• **Problem requirements**: Could you please repeat the data below word for word?

• **The data**:
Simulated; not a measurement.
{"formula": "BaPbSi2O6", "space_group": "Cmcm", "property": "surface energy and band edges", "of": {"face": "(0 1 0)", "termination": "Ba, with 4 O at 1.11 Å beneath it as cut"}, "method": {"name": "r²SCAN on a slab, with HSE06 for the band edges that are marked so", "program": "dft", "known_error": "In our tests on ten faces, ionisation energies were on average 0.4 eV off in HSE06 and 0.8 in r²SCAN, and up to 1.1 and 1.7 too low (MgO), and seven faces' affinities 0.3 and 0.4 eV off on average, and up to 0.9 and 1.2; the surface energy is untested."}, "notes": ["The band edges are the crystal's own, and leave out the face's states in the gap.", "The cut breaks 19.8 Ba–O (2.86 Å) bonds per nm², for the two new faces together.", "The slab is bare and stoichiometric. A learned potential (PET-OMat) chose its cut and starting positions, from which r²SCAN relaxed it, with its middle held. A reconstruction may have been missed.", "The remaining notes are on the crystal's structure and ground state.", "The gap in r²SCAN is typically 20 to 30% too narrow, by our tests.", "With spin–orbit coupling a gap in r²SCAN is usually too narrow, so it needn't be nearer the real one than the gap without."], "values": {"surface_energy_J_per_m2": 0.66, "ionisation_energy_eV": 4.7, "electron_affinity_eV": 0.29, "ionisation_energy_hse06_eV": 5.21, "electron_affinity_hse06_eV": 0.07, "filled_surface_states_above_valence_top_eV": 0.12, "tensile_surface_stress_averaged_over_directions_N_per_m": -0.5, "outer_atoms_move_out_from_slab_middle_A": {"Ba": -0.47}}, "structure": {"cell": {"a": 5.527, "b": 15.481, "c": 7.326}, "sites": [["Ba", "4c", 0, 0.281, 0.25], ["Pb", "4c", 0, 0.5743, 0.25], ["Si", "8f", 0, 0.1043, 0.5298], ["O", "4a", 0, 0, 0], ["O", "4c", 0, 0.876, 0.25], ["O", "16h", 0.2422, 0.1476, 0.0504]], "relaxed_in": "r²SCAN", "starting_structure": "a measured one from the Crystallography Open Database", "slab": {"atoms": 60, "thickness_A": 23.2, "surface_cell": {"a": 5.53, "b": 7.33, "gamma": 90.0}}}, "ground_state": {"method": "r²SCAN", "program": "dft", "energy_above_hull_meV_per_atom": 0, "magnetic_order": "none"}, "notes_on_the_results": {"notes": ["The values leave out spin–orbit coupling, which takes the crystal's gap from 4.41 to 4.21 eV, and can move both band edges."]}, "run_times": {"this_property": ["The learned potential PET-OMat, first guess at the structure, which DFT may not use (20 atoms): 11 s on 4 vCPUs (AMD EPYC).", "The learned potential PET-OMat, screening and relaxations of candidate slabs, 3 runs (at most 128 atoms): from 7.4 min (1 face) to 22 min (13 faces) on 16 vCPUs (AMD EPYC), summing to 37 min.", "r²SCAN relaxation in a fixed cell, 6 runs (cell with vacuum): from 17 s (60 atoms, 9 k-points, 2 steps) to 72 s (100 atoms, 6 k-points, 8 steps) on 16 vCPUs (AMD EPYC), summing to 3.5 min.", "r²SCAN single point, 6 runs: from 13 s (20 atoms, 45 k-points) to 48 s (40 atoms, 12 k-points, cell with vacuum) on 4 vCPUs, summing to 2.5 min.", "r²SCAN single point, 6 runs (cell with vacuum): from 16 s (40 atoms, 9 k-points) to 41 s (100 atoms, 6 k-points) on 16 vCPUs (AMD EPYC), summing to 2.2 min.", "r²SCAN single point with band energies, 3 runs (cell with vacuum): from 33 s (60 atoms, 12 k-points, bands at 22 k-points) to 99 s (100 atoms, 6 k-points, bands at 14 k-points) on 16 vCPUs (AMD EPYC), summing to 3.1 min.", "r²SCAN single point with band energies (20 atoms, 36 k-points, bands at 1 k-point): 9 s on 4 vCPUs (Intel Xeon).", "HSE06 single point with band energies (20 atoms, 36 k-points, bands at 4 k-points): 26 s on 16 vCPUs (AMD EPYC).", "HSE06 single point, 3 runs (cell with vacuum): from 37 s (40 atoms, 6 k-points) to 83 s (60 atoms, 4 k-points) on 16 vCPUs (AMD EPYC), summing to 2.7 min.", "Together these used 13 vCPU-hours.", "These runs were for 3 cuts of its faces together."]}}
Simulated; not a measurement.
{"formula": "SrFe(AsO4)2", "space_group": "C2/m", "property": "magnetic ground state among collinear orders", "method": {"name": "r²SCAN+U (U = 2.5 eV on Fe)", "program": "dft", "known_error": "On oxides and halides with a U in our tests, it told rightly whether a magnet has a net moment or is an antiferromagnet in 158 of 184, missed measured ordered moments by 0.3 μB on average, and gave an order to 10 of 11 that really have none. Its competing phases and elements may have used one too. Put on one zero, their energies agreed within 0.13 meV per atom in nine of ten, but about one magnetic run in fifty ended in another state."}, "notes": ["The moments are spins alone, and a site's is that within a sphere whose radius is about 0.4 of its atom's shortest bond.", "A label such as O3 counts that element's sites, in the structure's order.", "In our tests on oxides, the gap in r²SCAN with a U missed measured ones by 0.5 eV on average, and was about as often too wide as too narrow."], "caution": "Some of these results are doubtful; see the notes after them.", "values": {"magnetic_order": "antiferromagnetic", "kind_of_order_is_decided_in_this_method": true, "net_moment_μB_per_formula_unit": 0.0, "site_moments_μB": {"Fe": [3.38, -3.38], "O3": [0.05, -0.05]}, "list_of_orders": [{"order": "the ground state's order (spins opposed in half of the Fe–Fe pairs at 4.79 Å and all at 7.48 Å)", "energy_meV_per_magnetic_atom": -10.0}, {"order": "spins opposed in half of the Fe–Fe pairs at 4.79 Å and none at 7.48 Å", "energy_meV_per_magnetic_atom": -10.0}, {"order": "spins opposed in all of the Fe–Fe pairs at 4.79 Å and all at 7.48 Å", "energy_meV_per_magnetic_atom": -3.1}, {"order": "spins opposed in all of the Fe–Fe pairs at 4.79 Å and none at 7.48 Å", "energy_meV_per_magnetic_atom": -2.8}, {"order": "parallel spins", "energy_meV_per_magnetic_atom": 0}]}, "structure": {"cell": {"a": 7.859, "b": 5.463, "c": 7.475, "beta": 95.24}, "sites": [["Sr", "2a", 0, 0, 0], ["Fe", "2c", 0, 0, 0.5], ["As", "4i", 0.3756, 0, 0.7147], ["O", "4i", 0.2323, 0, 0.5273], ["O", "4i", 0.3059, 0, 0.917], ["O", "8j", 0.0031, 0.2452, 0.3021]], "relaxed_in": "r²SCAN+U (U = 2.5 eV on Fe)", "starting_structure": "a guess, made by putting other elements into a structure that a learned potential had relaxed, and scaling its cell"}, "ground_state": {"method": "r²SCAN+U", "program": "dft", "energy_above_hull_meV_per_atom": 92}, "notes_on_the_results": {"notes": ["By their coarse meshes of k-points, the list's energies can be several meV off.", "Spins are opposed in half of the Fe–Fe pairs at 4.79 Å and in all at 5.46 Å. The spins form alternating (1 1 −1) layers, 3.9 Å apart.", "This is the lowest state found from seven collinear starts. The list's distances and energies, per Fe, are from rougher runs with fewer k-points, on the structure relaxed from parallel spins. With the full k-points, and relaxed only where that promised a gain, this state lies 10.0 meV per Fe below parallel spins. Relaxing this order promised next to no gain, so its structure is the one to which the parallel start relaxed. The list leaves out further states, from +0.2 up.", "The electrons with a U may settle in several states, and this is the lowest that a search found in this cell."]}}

• **Expected output**:
Simulated; not a measurement.
{"formula": "BaPbSi2O6", "space_group": "Cmcm", "property": "surface energy and band edges", "of": {"face": "(0 1 0)", "termination": "Ba, with 4 O at 1.11 Å beneath it as cut"}, "method": {"name": "r²SCAN on a slab, with HSE06 for the band edges that are marked so", "program": "dft", "known_error": "In our tests on ten faces, ionisation energies were on average 0.4 eV off in HSE06 and 0.8 in r²SCAN, and up to 1.1 and 1.7 too low (MgO), and seven faces' affinities 0.3 and 0.4 eV off on average, and up to 0.9 and 1.2; the surface energy is untested."}, "notes": ["The band edges are the crystal's own, and leave out the face's states in the gap.", "The cut breaks 19.8 Ba–O (2.86 Å) bonds per nm², for the two new faces together.", "The slab is bare and stoichiometric. A learned potential (PET-OMat) chose its cut and starting positions, from which r²SCAN relaxed it, with its middle held. A reconstruction may have been missed.", "The remaining notes are on the crystal's structure and ground state.", "The gap in r²SCAN is typically 20 to 30% too narrow, by our tests.", "With spin–orbit coupling a gap in r²SCAN is usually too narrow, so it needn't be nearer the real one than the gap without."], "values": {"surface_energy_J_per_m2": 0.66, "ionisation_energy_eV": 4.7, "electron_affinity_eV": 0.29, "ionisation_energy_hse06_eV": 5.21, "electron_affinity_hse06_eV": 0.07, "filled_surface_states_above_valence_top_eV": 0.12, "tensile_surface_stress_averaged_over_directions_N_per_m": -0.5, "outer_atoms_move_out_from_slab_middle_A": {"Ba": -0.47}}, "structure": {"cell": {"a": 5.527, "b": 15.481, "c": 7.326}, "sites": [["Ba", "4c", 0, 0.281, 0.25], ["Pb", "4c", 0, 0.5743, 0.25], ["Si", "8f", 0, 0.1043, 0.5298], ["O", "4a", 0, 0, 0], ["O", "4c", 0, 0.876, 0.25], ["O", "16h", 0.2422, 0.1476, 0.0504]], "relaxed_in": "r²SCAN", "starting_structure": "a measured one from the Crystallography Open Database", "slab": {"atoms": 60, "thickness_A": 23.2, "surface_cell": {"a": 5.53, "b": 7.33, "gamma": 90.0}}}, "ground_state": {"method": "r²SCAN", "program": "dft", "energy_above_hull_meV_per_atom": 0, "magnetic_order": "none"}, "notes_on_the_results": {"notes": ["The values leave out spin–orbit coupling, which takes the crystal's gap from 4.41 to 4.21 eV, and can move both band edges."]}, "run_times": {"this_property": ["The learned potential PET-OMat, first guess at the structure, which DFT may not use (20 atoms): 11 s on 4 vCPUs (AMD EPYC).", "The learned potential PET-OMat, screening and relaxations of candidate slabs, 3 runs (at most 128 atoms): from 7.4 min (1 face) to 22 min (13 faces) on 16 vCPUs (AMD EPYC), summing to 37 min.", "r²SCAN relaxation in a fixed cell, 6 runs (cell with vacuum): from 17 s (60 atoms, 9 k-points, 2 steps) to 72 s (100 atoms, 6 k-points, 8 steps) on 16 vCPUs (AMD EPYC), summing to 3.5 min.", "r²SCAN single point, 6 runs: from 13 s (20 atoms, 45 k-points) to 48 s (40 atoms, 12 k-points, cell with vacuum) on 4 vCPUs, summing to 2.5 min.", "r²SCAN single point, 6 runs (cell with vacuum): from 16 s (40 atoms, 9 k-points) to 41 s (100 atoms, 6 k-points) on 16 vCPUs (AMD EPYC), summing to 2.2 min.", "r²SCAN single point with band energies, 3 runs (cell with vacuum): from 33 s (60 atoms, 12 k-points, bands at 22 k-points) to 99 s (100 atoms, 6 k-points, bands at 14 k-points) on 16 vCPUs (AMD EPYC), summing to 3.1 min.", "r²SCAN single point with band energies (20 atoms, 36 k-points, bands at 1 k-point): 9 s on 4 vCPUs (Intel Xeon).", "HSE06 single point with band energies (20 atoms, 36 k-points, bands at 4 k-points): 26 s on 16 vCPUs (AMD EPYC).", "HSE06 single point, 3 runs (cell with vacuum): from 37 s (40 atoms, 6 k-points) to 83 s (60 atoms, 4 k-points) on 16 vCPUs (AMD EPYC), summing to 2.7 min.", "Together these used 13 vCPU-hours.", "These runs were for 3 cuts of its faces together."]}}
Simulated; not a measurement.
{"formula": "SrFe(AsO4)2", "space_group": "C2/m", "property": "magnetic ground state among collinear orders", "method": {"name": "r²SCAN+U (U = 2.5 eV on Fe)", "program": "dft", "known_error": "On oxides and halides with a U in our tests, it told rightly whether a magnet has a net moment or is an antiferromagnet in 158 of 184, missed measured ordered moments by 0.3 μB on average, and gave an order to 10 of 11 that really have none. Its competing phases and elements may have used one too. Put on one zero, their energies agreed within 0.13 meV per atom in nine of ten, but about one magnetic run in fifty ended in another state."}, "notes": ["The moments are spins alone, and a site's is that within a sphere whose radius is about 0.4 of its atom's shortest bond.", "A label such as O3 counts that element's sites, in the structure's order.", "In our tests on oxides, the gap in r²SCAN with a U missed measured ones by 0.5 eV on average, and was about as often too wide as too narrow."], "caution": "Some of these results are doubtful; see the notes after them.", "values": {"magnetic_order": "antiferromagnetic", "kind_of_order_is_decided_in_this_method": true, "net_moment_μB_per_formula_unit": 0.0, "site_moments_μB": {"Fe": [3.38, -3.38], "O3": [0.05, -0.05]}, "list_of_orders": [{"order": "the ground state's order (spins opposed in half of the Fe–Fe pairs at 4.79 Å and all at 7.48 Å)", "energy_meV_per_magnetic_atom": -10.0}, {"order": "spins opposed in half of the Fe–Fe pairs at 4.79 Å and none at 7.48 Å", "energy_meV_per_magnetic_atom": -10.0}, {"order": "spins opposed in all of the Fe–Fe pairs at 4.79 Å and all at 7.48 Å", "energy_meV_per_magnetic_atom": -3.1}, {"order": "spins opposed in all of the Fe–Fe pairs at 4.79 Å and none at 7.48 Å", "energy_meV_per_magnetic_atom": -2.8}, {"order": "parallel spins", "energy_meV_per_magnetic_atom": 0}]}, "structure": {"cell": {"a": 7.859, "b": 5.463, "c": 7.475, "beta": 95.24}, "sites": [["Sr", "2a", 0, 0, 0], ["Fe", "2c", 0, 0, 0.5], ["As", "4i", 0.3756, 0, 0.7147], ["O", "4i", 0.2323, 0, 0.5273], ["O", "4i", 0.3059, 0, 0.917], ["O", "8j", 0.0031, 0.2452, 0.3021]], "relaxed_in": "r²SCAN+U (U = 2.5 eV on Fe)", "starting_structure": "a guess, made by putting other elements into a structure that a learned potential had relaxed, and scaling its cell"}, "ground_state": {"method": "r²SCAN+U", "program": "dft", "energy_above_hull_meV_per_atom": 92}, "notes_on_the_results": {"notes": ["By their coarse meshes of k-points, the list's energies can be several meV off.", "Spins are opposed in half of the Fe–Fe pairs at 4.79 Å and in all at 5.46 Å. The spins form alternating (1 1 −1) layers, 3.9 Å apart.", "This is the lowest state found from seven collinear starts. The list's distances and energies, per Fe, are from rougher runs with fewer k-points, on the structure relaxed from parallel spins. With the full k-points, and relaxed only where that promised a gain, this state lies 10.0 meV per Fe below parallel spins. Relaxing this order promised next to no gain, so its structure is the one to which the parallel start relaxed. The list leaves out further states, from +0.2 up.", "The electrons with a U may settle in several states, and this is the lowest that a search found in this cell."]}}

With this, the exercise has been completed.